One of the most powerful experiences of Holy Communion I ever had was at a church that celebrated almost every week and I had a member who was a retired Pastor who had been Air Force, who had worked in Henry Kissinger's office before that. He had been a minor player and present in all kinds of incredible history and he and I butted heads occasionally and we affirmed each other occasionally too. He was fond of quoting the passage that says iron sharpens iron. (Proverbs 27:17).
I didn't call him this at the time, but he is certainly one of my mentors and my memory of Don is… he developed Parkinson's about the time I was appointed there and it proceeded horrifically quickly. He went from this vibrant sharp, intellectually engaged person and just dwindled before us. But oh, Don loved communion! And he would come and he would walk forward down the aisle to receive. One of the last times I served him… it was painfully slow. Don was coming down the aisle… slowly… and we usually had two stations and basically everybody else has come and went and Don is still coming down the aisle… and that church waited. Because we knew how important it was and so we waited, and Don eventually got there and his wife Viola was with him and I think she was a little embarrassed.
But that church waited, and I had the great privilege, the unearned privilege of handing him a bit of bread and saying the body of Christ, given for you.
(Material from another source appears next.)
5.1, "in_the_pure_crystal": 3.6}, "1.5 THz": {"by_the_defects": 68, "by_their_mass_alone": 0.0082, "by_their_bonds_alone": 67, "in_the_pure_crystal": 3.5}, "2 THz": {"by_the_defects": 240, "by_their_mass_alone": 0.049, "by_their_bonds_alone": 240, "in_the_pure_crystal": 5.6}, "3 THz": {"by_the_defects": 50, "by_their_mass_alone": 0.65, "by_their_bonds_alone": 49, "in_the_pure_crystal": 32}}}, "resonance": "no clear one up to 4 THz, below which over 90% of the pure crystal's heat is carried", "the_guest's_neighbours": [{"to": "4 P", "distance_Å": 2.49, "stretching_constant_eV_per_Å2": 4.2}], "Ga's_neighbours_in_the_pure_crystal": [{"to": "4 P", "distance_Å": 2.37, "stretching_constant_eV_per_Å2": 6.5}], "principal_stiffnesses_against_moving_that_atom_alone_eV_per_Å2": {"As": [8.8, 8.8, 8.8], "Ga in the pure crystal": [10.6, 10.6, 10.6]}}}, "agreement": "At 300 K, 1e20 of these defects per cm³ lower the mean conductivity by 74% in r²SCAN, 76% in HSE06 and 72% in PBEsol. So the methods agree closely on the added resistivity, whose largest value is 1.02 times the smallest. Beside that of the Ga that it replaces, the guest's mean stiffness is 21% lower in r²SCAN, 17% lower in HSE06 and 18% lower in PBEsol. In every method the change of the bonds alone scatters more than that of mass. In every method no clear resonance was found.", "structure": {"host": {"cell_in_Å": {"r²SCAN": {"a": 5.467}, "HSE06": {"a": 5.463}, "PBEsol": {"a": 5.474}}, "sites_in_r²SCAN": [["Ga", "4a", 0.0, 0.0, 0.0], ["P", "4c", 0.25, 0.25, 0.25]], "starting_structure": "a measured one from the Crystallography Open Database"}, "the_guest's_place_in_r²SCAN_as_fractions_of_the_cell": [0.0, 0.0, 0.0], "nearby_atoms_in_r²SCAN_in_Å_from_the_guest_with_x_along_a_and_y_in_the_plane_of_a_and_b": [["As", 0.0, 0.0, 0.0], ["P", 1.45, 1.45, 1.45], ["P", -1.45, -1.45, 1.45], ["P", -1.45, 1.45, -1.45], ["P", 1.45, -1.45, -1.45], ["Ga", 2.76, 2.76, 0.0], ["Ga", -2.76, -2.76, 0.0], ["Ga", -2.76, 0.0, -2.76], ["Ga", 0.0, 2.76, -2.76], ["Ga", 2.76, 0.0, 2.76], ["Ga", 0.0, -2.76, 2.76], ["Ga", 2.76, -2.76, 0.0], ["Ga", 0.0, -2.76, -2.76], ["Ga", 2.76, 0.0, -2.76], ["Ga", -2.76, 2.76, 0.0], ["Ga", -2.76, 0.0, 2.76], ["Ga", 0.0, 2.76, 2.76]]}, "notes": {"on all the methods": ["These values are for this defect alone, spread at random, with no clusters or precipitates. The higher concentrations may be far more than the crystal can dissolve.", "Spin–orbit coupling is left out.", "In r²SCAN, the added resistivity at 1e20 per cm³ changes by 10% on the coarser mesh of wavevectors, by relaxation times, and by 4% if the second neighbours' own force constants come from the strain alone.", "In the small supercell, one k-point leaves a force of up to 0.36 eV/Å in r²SCAN on the structure that was relaxed with several. So the defect feels its periodic images strongly there, and the other methods' differences from r²SCAN are less sure.", "The pure crystal's own force constants and scattering rates were calculated once beforehand, in 94 core-hours, which the runs below leave out."], "on r²SCAN": ["Left free, it lost some of the symmetry of r²SCAN's structure in the small supercell, but gained only 6 meV by that. The single k-point lacks that symmetry too and is the likely cause, so it was relaxed again with the symmetry held, and that is the structure used."], "on HSE06": ["Force constants that should be equal differ from their mean by up to 0.41 eV/Å², or 3.3% of a host atom's stiffness, so they are rough.", "Left free, it lost some of the symmetry of r²SCAN's structure in the small supercell, but gained under 1 meV by that. The single k-point lacks that symmetry too and is the likely cause, so it was relaxed again with the symmetry held, and that is the structure used."], "on PBEsol": ["Force constants that should be equal differ from their mean by up to 0.37 eV/Å², or 3.2% of a host atom's stiffness, so they are rough.", "Left free, it lost some of the symmetry of r²SCAN's structure in the small supercell, but gained under 1 meV by that. The single k-point lacks that symmetry too and is the likely cause, so it was relaxed again with the symmetry held, and that is the structure used."]}, "run_times": ["r²SCAN relaxation in VASP, 3 runs (64 to 216 atoms): 452 to 1,357 s each on 32 vCPUs (AMD EPYC, Intel Xeon).", "r²SCAN relaxation in VASP (64 atoms): 54 s on 16 vCPUs (AMD EPYC).", "r²SCAN force constants in VASP, 3 runs (64 atoms): 224 to 2,869 s each on 16 vCPUs (AMD EPYC).", "the change in the force constants, and the supercell's stability, 7 runs: 1 to 3 s each on 4 vCPUs (AMD EPYC, Intel Xeon).", "r²SCAN force constants in VASP, 2 runs (216 atoms): 1,441 to 1,487 s each on 32 vCPUs (AMD EPYC, Intel Xeon).", "the T-matrix, and the Boltzmann equation in phono3py, 3 runs: 380 to 389 s each on 16 vCPUs (AMD EPYC).", "HSE06 relaxation in VASP, 2 runs (64 atoms): 467 to 509 s each on 16 vCPUs (AMD EPYC).", "HSE06 force constants in VASP, 2 runs (64 atoms): 1,419 to 1,430 s each on 16 vCPUs (Intel Xeon).", "PBEsol relaxation in VASP, 2 runs (64 atoms): 68 to 77 s each on 16 vCPUs (AMD EPYC).", "PBEsol force constants in VASP, 2 runs (64 atoms): 148 to 304 s each on 16 vCPUs (AMD EPYC, Intel Xeon)."]}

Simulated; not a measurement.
{"formula": "TlAgMoO5", "space_group": "C2/c", "property": "Bader charges", "method": {"name": "r²SCAN, with Bader's analysis of the density", "program": "our DFT code", "known_error": "In our tests on over 100 crystals, our DFT code's and VASP's mean charges of an element differed by 0.01 e in the median, and by about 0.3 e at most, in perchlorates, where our DFT code's match a calculation with all the electrons."}, "notes": ["Sites are numbered by element in the order of the structure's list, and are given only where an element's atoms differ by 0.05 e or more.", "A Bader charge is not an oxidation state: in a salt it's usually smaller, and in an alloy it also counts how the atoms share the space.", "Our own script averages the atoms' charges, and gives any maximum of the density on a bond between two like atoms of a non-metal or metalloid to those atoms.", "The values leave out spin–orbit coupling.", "The remaining notes are on the crystal's structure and ground state.", "r²SCAN puts Cu's and Ag's filled d levels too high, so such a compound's gap is typically 0.8 to 1.5 eV too narrow, and can close."], "structure": {"cell": {"a": 6.756, "b": 10.998, "c": 7.38, "beta": 112.06}, "sites": [["Tl", "4a", 0, 0, 0], ["Ag", "4e", 0, 0.2978, 0.25], ["Mo", "4e", 0, 0.708, 0.25], ["O", "4e", 0, 0.08, 0.25], ["O", "8f", 0.1475, 0.1968, 0.6477], ["O", "8f", 0.1717, 0.3845, 0.9368]], "relaxed_in": "r²SCAN", "starting_structure": "a calculated one from the Alexandria database"}, "values": {"mean_charges_e": {"Tl": 1.67, "Ag": 0.76, "Mo": 2.71, "O": -1.03}, "charges_of_unlike_sites_e": {"O1": -0.98, "O2": -1.05, "O3": -1.02}, "mean_basin_volumes_Å3": {"Tl": 17.2, "Ag": 21.5, "Mo": 10.8, "O": 15.5}}, "ground_state": {"method": "r²SCAN", "program": "our DFT code", "energy_above_hull_meV_per_atom": 43, "magnetic_order": "none"}, "run_times": {"this_property": ["Our DFT code, r²SCAN single point with Bader charges (16 atoms, 180 k-points): 13 s on 16 vCPUs (Intel Xeon)."]}}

He looked at me and he said thank you and then, oh so painfully slowly, he made his way back to the back pew - like all good Methodists he sat in the back pew but he made his way back.
A couple weeks later, I knew we were going to do communion again and he was able to come, despite declining further. I made a point before the service of going back to Don and Viola and saying “I will bring communion back to you if you would like” and Don looked at me and said “yeah, (sigh) I think that might be best.”
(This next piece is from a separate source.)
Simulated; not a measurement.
{"formula": "SrV2O6", "space_group": "C222", "property": "relaxed structure and formation energy", "method": {"name": "r²SCAN", "program": "dft", "known_error": "On oxides and halides in our tests, it missed measured formation enthalpies by 0.07 eV per atom and volumes by 1% on average. Its competing phases and elements may have used any of our builds. Put on one zero, their energies agreed within 0.13 meV per atom in nine of ten, but about one magnetic run in fifty ended in another state."}, "notes": ["A learned potential took the relaxation's first steps, and DFT finished it. No distortion of lower symmetry was looked for, except any that an order of spins or orbitals brings, so the crystal may be unstable against one.", "The hull is built from a list of measured and predicted phases of these elements, in the same method. Most of those were relaxed by a learned potential and then loosely by DFT, which in a few left the potential's cell as it was.", "In our tests the cohesive energies of 22 transition metals missed by 0.4 eV per atom on average, and a compound carries its elements' errors in proportion.", "A label such as Sr1 counts that element's sites, in the structure's order.", "The formation energy is relative to fcc Sr (ferromagnetic in r²SCAN, unlike the real metal; the moments lower that metal by about 8 meV per Sr atom), bcc V and O₂ molecules.", "In our tests on thirteen oxides of pentavalent V, the gap in r²SCAN was from 13% narrower than the measured one to 30% wider, and more often wider."], "structure": {"cell": {"a": 8.253, "b": 12.369, "c": 7.64}, "sites": [["Sr", "2a", 0, 0, 0], ["Sr", "4h", 0, 0.1708, 0.5], ["V", "4k", 0.25, 0.25, 0.9222], ["V", "8l", 0.184, 0.4298, 0.2598], ["O", "4j", 0, 0.5, 0.239], ["O", "8l", 0.0865, 0.2373, 0.8015], ["O", "8l", 0.1604, 0.0105, 0.7002], ["O", "8l", 0.1786, 0.3425, 0.4202], ["O", "8l", 0.2435, 0.3702, 0.0547]], "relaxed_in": "r²SCAN", "before_relaxation": {"source": "a guess, made by putting other elements into another crystal's structure, and relaxing or resizing it with learned potentials", "space_group": "C222", "cell": {"a": 8.265, "b": 12.489, "c": 7.721}, "sites": [["Sr", "2a", 0, 0, 0], ["Sr", "4h", 0, 0.1786, 0.5], ["V", "4k", 0.25, 0.25, 0.9225], ["V", "8l", 0.1844, 0.4308, 0.2565], ["O", "4j", 0, 0.5, 0.2336], ["O", "8l", 0.0856, 0.2337, 0.803], ["O", "8l", 0.1613, 0.0125, 0.7061], ["O", "8l", 0.1818, 0.345, 0.4199], ["O", "8l", 0.2391, 0.3697, 0.0528]]}}, "values": {"formation_energy_eV_per_atom": -2.816, "energy_above_hull_meV_per_atom": 1, "cohesive_energy_eV_per_atom": 5.95, "band_gap_eV": 3.19, "gap_is_direct": false, "least_direct_gap_eV": 3.27, "density_g_per_cm3": 3.65, "volume_Å3_per_atom": 14.44, "magnetic_order": "none", "dimensions_of_bonding": 3, "is_polar": false, "nearest_neighbours_Å": {"V–O": 1.63, "Sr–O": 2.55}, "neighbours": {"Sr1": "12 O (4 at 2.65, 4 at 2.69 and 4 at 3.38 Å) and 4 V at 3.39 Å", "Sr2": "10 O at 2.55 to 3.02 Å", "V1 and V2": "4 O at 1.63 to 1.80 Å [VO₄ tetrahedron, uneven bonds, angles 101 to 113°]", "O1": "2 V at 1.76 Å (170° apart)", "O2": "1 V at 1.64 Å and 2 Sr at 2.55 and 3.38 Å", "O3": "1 V at 1.66 Å and 3 Sr (1 at 2.65, 1 at 2.83 and 1 at 3.02 Å)", "O4": "1 V at 1.63 Å and 2 Sr at 2.66 and 2.73 Å", "O5": "2 V at 1.80 Å (147° apart) and 1 Sr at 2.69 Å"}, "shortest_distances_of_other_pairs_Å": {"V–V": 3.45}, "lowest_mixture_of_other_formulas": [{"formula": "Sr2V2O7", "space_group": "P4_1", "share_of_atoms": 0.611, "formation_energy_eV_per_atom": -3.033}, {"formula": "V2O5", "space_group": "P4/n", "share_of_atoms": 0.389, "formation_energy_eV_per_atom": -2.478, "structure_is_from": "our own calculations"}], "energy_above_that_mixture_meV_per_atom": 1}, "measured": ["Measured on SrV2O6 (Pnma): volume 12.49 Å³/atom (diffraction)."], "notes_on_the_results": {"notes": ["Through its 12 O, Sr1 shares faces with 4 Sr, and edges with 8 V. Through its 10 O, Sr2 shares faces with 3 Sr, edges with 2 Sr and 2 V, and corners with 6 V. Through its 4 O, each V shares edges with 2 Sr, and corners with 2 Sr and 2 V (V–O–V 147 to 170°).", "The V₂O₅ in the mixture lies 12 meV per atom below a measured form, which is in space group Pmmn (COD 2020756).", "Another structure of this formula, a measured one (COD 1540209) in space group Pnma, lies 4 meV per atom below the crystal, which counts as a tie, and its volume is about 14% smaller.", "The relaxed crystal is itself among the listed phases, one built by analogy with a form of BaV₂O₆.", "No moments survive from a start with parallel spins.", "The band gap is indirect, from Γ to the zone-boundary point k = (0, 1, 0.5). The least direct gap lies at the zone-boundary point k = (0, 1, 0.5). Here k is in the reciprocal axes of the conventional cell."]}, "run_times": {"relaxation_and_ground_state": ["The learned potential PET-OMat, first guess at the structure, which DFT may not use (27 atoms): 10 s on 4 vCPUs (AMD EPYC).", "r²SCAN single point (27 atoms, 3×3×3 k-mesh, spin-polarised): 41 s on 4 vCPUs (AMD EPYC).", "r²SCAN single point (27 atoms, 5×5×5 k-mesh): 13 s on 16 vCPUs (AMD EPYC).", "r²SCAN relaxation (27 atoms, 3×3×3 k-mesh, 7 steps): 15 s on 16 vCPUs (AMD EPYC).", "r²SCAN single point with band energies, 2 runs (27 atoms, 3×3×3 k-mesh): 13 s (bands at 19 k-points) and 18 s (bands at 57 k-points) on 16 vCPUs (AMD EPYC).", "r²SCAN single point with band energies (27 atoms, 3×3×3 k-mesh, bands at 6 k-points): 25 s on 4 vCPUs (AMD EPYC).", "Together these used 21 vCPU-minutes."]}}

And so we made arrangements and we came to communion and we proceeded and I went, first thing I did was go back to Don's pew. I took a little bit of bread and I handed it to him and he held his hand up and he took the bread… and he looked past me… through me. I'm not convinced he saw me at all… and he said “thank you.” It was one of the holiest moments I have ever experienced, because Christ was present. It wasn't Don and it me… it was Christ, present to him in that moment… and he said “Thank You.”
Don taught me a great deal about following Christ about what can happen when we trust Christ at the mountaintops and in the darkest valleys. As we were preparing, a few weeks later for his funeral, his wife said “it's really hard to find a picture of Don smiling” because he was always so serious in life and then Parkinson's robbed him of the ability to communicate emotion with his face. Really hard to find a smile, she said and I realized my mental image of Don was smiling. He had such joy and gratitude and conviction and trust. He knew what eternal life is. He knew it starts here and now. He invested all that he was and all that he had in sharing the good news and the light of Christ as he understood it. Of building others up. Of challenging them when he thought they needed to be challenged, but always to make them better not to make them like himself, but to build up the body of Christ. To learn and to grow, knowing that Christ gives the growth. Being willing to be formed into this flawed structure, the church, as living stones. “Offering ourselves as a holy and living sacrifice in union with Christ offering for us!”
That's what we're about. Very truly I tell you, Jesus said, whoever believes in me will do the works that I have been doing and they will do even greater things than these because I am going to the Father and I will do whatever you ask in my name, so that the Father may be glorified in the Son. Tou may ask me for anything, in my name, and I will do it.” Don taught me a great deal about how to ask in Jesus name. How to recognize Christ among us. How to build up the body of Christ in the act of breaking bread. Thanks be to God. Amen!